Putin Playing Expensive Geopolitics in Africa while Russians Suffer Cutbacks at Home, Rybakov Says


Paul Goble

            Staunton, October 24 – For the amount of debt relief Vladimir Putin is prepared to give African countries to curry favor with them, Moscow economist Natalya Zubarevich says, he could provide funds for hard-pressed Russians equal to the entire annual budget of much “optimized,” that is, cut, health care of the country’s regions.

            In citing Zubarevich’s figures, Nikolay Rybakov, deputy head of the opposition Yabloko Party, notes that once again, as in Soviet times, the Kremlin is “spending billions” on geopolitics; and the supreme leader has forgotten he heads a country where two-thirds of the population is at the brink of poverty or over it” (echo.msk.ru/blog/nikolayrybakov/2525423-echo/).

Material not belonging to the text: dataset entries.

ML estimates for possibly hypothetical materials:

ML-r2SCAN+U predicts that NH4RuP2O7 in R32 has a distance to the next conduction band of its spin of 0.10 eV.
ML-r2SCAN meta-GGA predicts that AgV2S4 in Fd-3m has a mean phonon frequency of 216 cm-1.
ML-r2SCAN meta-GGA predicts that the (110) surface of Na2MgAgSnSe5 in F-43m has a tensile surface stress averaged over directions of 0.23 N/m.
ML-r2SCAN meta-GGA predicts that MnNi8 in R-3 has a magnetisation of 1.142 T.
ML-r2SCAN meta-GGA gives Y2InSn in P4/mmm an interband ε2 (2 eV) of 17.5.
ML-r2SCAN meta-GGA predicts that Ga6HoZr5 in C2/m has a lowest plasmon of 15.6 eV.
ML-r2SCAN meta-GGA gives Zr4AlP in P4/mcc a highest plasma frequency of 3.42 eV.
ML-r2SCAN meta-GGA predicts that V2Ti in C2/m (remark: probably metallic, and in good metals electrons carry most of the heat) has a minimum lattice thermal conductivity of 1.11 W/(m K).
A fitted model's guesses for known or invented materials:

Compound  Space group  Functional  Electron effective mass [electron masses]
Ba$_6$NSb$_3$  R$\bar{3}$  ML-r2SCAN+rVV10  0.41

formula & space group & functional & remark & result \\
\hline
ScCu$_2$Ga on top of 4H-SiC (0001) & - & ML-r2SCAN with HSE06 band edges & this method failed a lab check & n-type Schottky barrier height 1.30 eV \\
O$_6$PtRaTe & P$\bar{3}$1c & ML-r²SCAN & - & predicted bandgap energy 2.64 eV \\
CdCN$_2$ (11$\bar{2}$0)/Rb$_2$O (110), coincidence cell 3 & - & ML-r2SCAN+rVV10 with HSE06 band edges & - & valence band offset ΔE$_v$ (positive if lower in Rb$_2$O) -0.68 eV \\
FFeO$_3$Te & P2$_1$/c & ML-HSE06 & - & high-frequency dielectric constant 4.16 \\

Predictions of a model fitted to DFT for possibly hypothetical materials (not calculations).

Q: What does ML-r2SCAN+rVV10 with HSE06 band edges give for Ru(10$\bar{1}$0)/GaS monolayer (remark: this method failed a lab check)?
A: The electron barrier is 0.90 eV.

Q: What does ML-r2SCAN+rVV10 with HSE06 band edges give for Zn(0001)/BiOI monolayer (remark: this method failed a lab check)?
A: The electron barrier is -0.33 eV.

Q: What does ML-r2SCAN+rVV10 with HSE06 band edges give for Ti$_{3}$C$_{2}$Cl$_{2}$/phosphorene monolayer (remark: this method failed a lab check)?
A: The electron barrier is 0.72 eV.

Task: estimate the ML-r2SCAN+rVV10 with HSE06 band edges result for Sn(100)/BiOBr monolayer (remark: this method failed a lab check).
Answer: electron barrier -0.33 eV

Task: estimate the ML-r2SCAN+rVV10 with HSE06 band edges result for Ag(111)/PbI$_{2}$ monolayer (remark: this method failed a lab check).
Answer: electron barrier -0.25 eV

Q: What does ML-r2SCAN+rVV10 with HSE06 band edges give for monolayer PtSe2 on Ru(10-11) (remark: this method failed a lab check)?
A: The electron barrier is 1.23 eV.

Q: What does ML-r2SCAN+rVV10 with HSE06 band edges give for monolayer ZrNCl on Pd(111) (remark: this method failed a lab check)?
A: The electron barrier is 0.27 eV.

Task: estimate the ML-r2SCAN+rVV10 with HSE06 band edges result for monolayer GaS on Pd(100) (remark: this method failed a lab check).
Answer: electron barrier 1.15 eV

Task: estimate the ML-r2SCAN+rVV10 with HSE06 band edges result for monolayer PbI2 on Zn(10-10) (remark: this method failed a lab check).
Answer: electron barrier 0.01 eV

Task: estimate the ML-r2SCAN+rVV10 with HSE06 band edges result for monolayer Bi2Se3 on RuO2(110) (remark: this method failed a lab check).
Answer: electron barrier -0.09 eV

Q: What does ML-r2SCAN+rVV10 with HSE06 band edges give for CoSi$_{2}$(110)/arsenene monolayer (remark: this method failed a lab check)?
A: The electron barrier is 0.74 eV.

Task: estimate the ML-r2SCAN+rVV10 with HSE06 band edges result for monolayer InSe on As(01-12) (remark: this method failed a lab check).
Answer: electron barrier 0.43 eV

Task: estimate the ML-r2SCAN+rVV10 with HSE06 band edges result for TaN(100)/InSe monolayer (remark: this method failed a lab check).
Answer: electron barrier 0.59 eV

Q: What does ML-r2SCAN+rVV10 with HSE06 band edges give for ZrC(100)/h-BN monolayer (remark: this method failed a lab check)?
A: The electron barrier is 2.40 eV.

Q: What does ML-r2SCAN+rVV10 with HSE06 band edges give for Zr(10$\bar{1}$0)/antimonene monolayer (remark: this method failed a lab check)?
A: The electron barrier is 1.25 eV.

Task: estimate the ML-r2SCAN+rVV10 with HSE06 band edges result for PdTe$_{2}$/HfSe$_{2}$ monolayer (remark: this method failed a lab check).
Answer: electron barrier 0.27 eV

            Indeed, the Yabloko leader continues, Russia today is a country of crumbling roads, housing and other infrastructure and “where all the territory beyond Moscow’s ring road reminds one of Burundi or Sierra Leone.”  But Russia’s leader wants to spend money not on solving Russian problems but competing with other powers over countries far away.

            And history suggests, Rybakov says, that Moscow won’t succeed in buying friends in Africa. They will still look to the US, the EU and China whose economies will allow them to do more for and in Africa. All this Putin largesse will do is further impoverish and ultimately enrage the Russian people.

            Other opposition figures, commentators, and bloggers make similar points, that Moscow is impoverishing Russians without any real chance of achieving the Kremlin’s long-term goals if indeed it has any. The Kasparov portal provides a remarkable collection of these (kasparov.ru/material.php?id=5DB2A42A01C6E).

            This response to Putin’s actin is significant for three reasons. First, when people in any country begin discussing foreign policies in terms of their costs for people at home, those policies do not have much support, however much ballyhooed they may be in the media and political establishment.

            Second, the costs of actions abroad are especially infuriating to the population when a country’s leaders insist there is no money available for domestic needs, something the Putin regime has been arguing for almost a decade even as it has continued t enrich itself and its immediate supporters.

            And third, when the costs of a foreign policy are so publicly proclaimed, it is hard for anyone t ignore them. Had Putin talked about debt relief but not given a number, there would have been less outrage, but by offering one, he unwittingly invited them, even as he displayed his lack of concern and even contempt for the Russian people.